As text-driven preaching helps your church learn the Bible, do you know how to lead them to live the Bible? For far too long we’ve placed preaching and community in separate silos. But clear, biblical proclamation must always be connected to gospel-centered community. Otherwise, where will the practice follow the preaching?

Text-driven exposition is useful for small groups. Let us be preachers who think about the individual and corporate application of the Word preached. Small groups play a large part in the formation of a church. If preaching is the air war, small groups are the ground war. Both are essential on the Kingdom front. Aim to read and apply Scripture across all settings, large and small groups.

Pastor, you will be essential to your church’s efforts to live the Bible. And one of the best ways to do this is to champion the small group atmosphere as a place to take this learning into the everyday life of your people. It starts with you. Model this living of the Bible in your sermon illustrations. Mention your own small group. If you don’t already lead one, do so. And live the illustrations you preach.

Let the men and women who lead in these groups connect the learning to the living. Tell them that the best they have to offer the people in their daily sphere is their own passionate pursuit of God. Text-driven preaching serves the role of God speaking to His people, and we are all called to be faithful to that planted Word, nourishing it so that it may grow to its fullest expression and application in community.

Help your people and leaders connect the learning to living by giving practical aids. Stoke their imaginations in this way to connect the preaching to the rest of the week. Suggest they focus their Monday morning devotion on reviewing and rehearsing the preached Word heard over the weekend? Teach them how to take helpful notes so they can devote Monday’s waking hours to reviewing and renewing the call God gave through His preacher. You do the same, Pastor. Revisit that sermon and see what God is still speaking. What was the Holy Spirit directing your church to do out of the text? What spurred you on in holiness? What convicted you? What direction and conviction was given for you to encourage, confess, repent, reconcile or reach out? Be faithful to follow up on these God-given directions, and share them with your community of small group leaders. Your example will mean the most.

You can also aid them—and yourself—when you write out three or four application questions from your sermon for your leaders and small groups. They can keep considering that Word throughout the week and lead others to do so. And all be continually shaped by it. The sermon and the small group should complement one another, working in tandem to form a people after God’s own heart.
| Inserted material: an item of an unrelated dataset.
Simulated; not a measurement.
{"formula": "S2O6I2F2", "space_group": "P2_12_12_1", "property": "spin–orbit splittings at the band edges", "method": {"name": "r²SCAN with spin–orbit coupling", "program": "dft", "known_error": "In our tests on 11 semiconductors with no atom heavier than tellurium, r²SCAN's split-off energies were typically 5% under the measured ones (in Carrier and Wei, arXiv:cond-mat/0403409), while its gaps are usually too narrow, and its spin splittings have had only one test against measurement (Sakano et al., arXiv:1205.3005)."}, "notes": ["The bands, and so the gap, were made self-consistent with spin–orbit coupling, with no atom moved.", "Coordinates of k are in the reciprocal axes of the conventional cell.", "The remaining notes are on the crystal's structure and ground state.", "The gap in r²SCAN+rVV10 is typically 20 to 30% too narrow, by our tests.", "With spin–orbit coupling a gap in r²SCAN+rVV10 is usually too narrow, so it needn't be nearer the real one than the gap without."], "caution": "The crystal's structure or ground state is in some doubt; see the notes after the results.", "structure": {"cell": {"a": 5.308, "b": 11.76, "c": 13.518}, "sites": [["S", "4a", 0.0588, 0.1752, 0.1587], ["S", "4a", 0.1719, 0.6014, 0.9922], ["I", "4a", 0.0646, 0.0413, 0.8375], ["I", "4a", 0.2101, 0.1826, 0.6923], ["O", "4a", 0.0422, 0.2766, 0.2309], ["O", "4a", 0.0077, 0.6635, 0.0565], ["O", "4a", 0.0918, 0.5814, 0.3114], ["O", "4a", 0.0658, 0.408, 0.5205], ["O", "4a", 0.1547, 0.6332, 0.8863], ["O", "4a", 0.1837, 0.8378, 0.6328], ["F", "4a", 0.071, 0.4768, 0.9938], ["F", "4a", 0.0759, 0.7272, 0.434]], "relaxed_in": "r²SCAN+rVV10", "starting_structure": "a calculated one from the Materials Project"}, "values": {"r²SCAN_gap_without_the_coupling_eV": 2.34, "r²SCAN_gap_with_the_coupling_eV": 2.18, "valence_top_at": "near k = (0, 0, 0.33)", "conduction_bottom_at": "near k = (0.33, 0, 0)", "valence_spin_splitting_meV": 9, "valence_spin_splitting_coefficient_α_eV_Å": 0.06, "conduction_spin_splitting_meV": 77, "conduction_spin_splitting_coefficient_α_eV_Å": 0.3}, "ground_state": {"method": "r²SCAN+rVV10", "program": "dft", "energy_above_hull_meV_per_atom": 0, "magnetic_order": "none"}, "notes_on_the_results": {"notes": ["Without the coupling, neither edge is a threefold level that lies clear of the other bands, so no split-off energy is given.", "Spins at the valence edge: the band's two branches lie 8.7 meV apart. The edge lies 0.077 Å⁻¹ from the zone-boundary point k = (0, 0, 0.5), where time reversal makes them meet, and 2.5 meV higher than the band there. Near that point they part by 2αk, with a linear coefficient α of 0.06 eV Å along [0 0 1] and next to nothing across it. The spins keep mostly to one axis, along [0 0 1]. Their component along it makes up 100% of their squared length, with each direction of k weighted by its splitting squared. Rashba's pattern makes up 0% of the spins' squared length, with the same weights.", "Spins at the conduction edge: the band's two branches lie 77 meV apart. The edge lies 0.197 Å⁻¹ from the zone-boundary point k = (0.5, 0, 0), where time reversal makes them meet, and 37 meV lower than the band there. Near that point they part by 2αk, with a linear coefficient α of 0.30 eV Å along [1 0 0] and next to nothing across it. The spins keep mostly to one axis, along [1 0 0]. Their component along it makes up 100% of their squared length, with each direction of k weighted by its splitting squared. Rashba's pattern makes up 0% of the spins' squared length, with the same weights.", "The remaining notes are on the crystal's structure and ground state.", "The ground state's band edges weren't searched for again with spin–orbit coupling, so its gap with that may be too wide."]}, "run_times": {"this_property": ["r²SCAN single point (48 atoms, 12 k-points): 32 s on 4 vCPUs (AMD EPYC).", "r²SCAN single point (48 atoms, 60 k-points): 32 s on 16 vCPUs (AMD EPYC).", "r²SCAN single point with band energies, 2 runs (48 atoms, 12 k-points): 26 s (bands at 21 k-points) and 51 s (bands at 57 k-points) on 16 vCPUs (AMD EPYC).", "r²SCAN+SOC single point with band energies (48 atoms, 12 k-points, with a search for the band edges over many further k-points): 5.7 min on 16 vCPUs (AMD EPYC).", "Together these used 2.0 vCPU-hours."]}}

There is great historic precedent for this. John Wesley recognized that the need for church members to share their lives and convictions was not met in the large weekend service. So he purposed “band meetings,” smaller groups of believers from within the church, to encourage one another for holy living. He saw these groups as an outgrowth of Sunday’s sermon, building into them an emphasis on application of the preached Word as members regularly shared their spiritual condition, confessed sin and hardship, and prayed together.

We can create a culture of unity and authenticity as we lead our groups to devote their shared study time to the books and passages preached on the weekends. The complementary resources and suggestions are based in the Scriptures and are a direct outgrowth of your commitment to holistically equip saints to do the work of ministry. This is the place of the preached Word in your community. Spiritual vision is cast from the pulpit and carried out in and through your small groups. A gospel-centered community is the ideal opportunity for applying God’s Word in caring deeply for one another and living the Bible in the trenches.

In this, we have the opportunity not only for increased gospel-centered community but also for gospel-centered multiplication. Preaching and community are not the end goals. Making a disciple is. Even as preaching is to drive and direct small groups, the truly gospel-centered community knows the message doesn’t stop with the group. Together, we constantly consider ways the Word of God may multiply out into the souls with whom we share a wider sphere.


Jared Musgrove is the Groups Pastor at The Village Church in Flower Mound, Texas.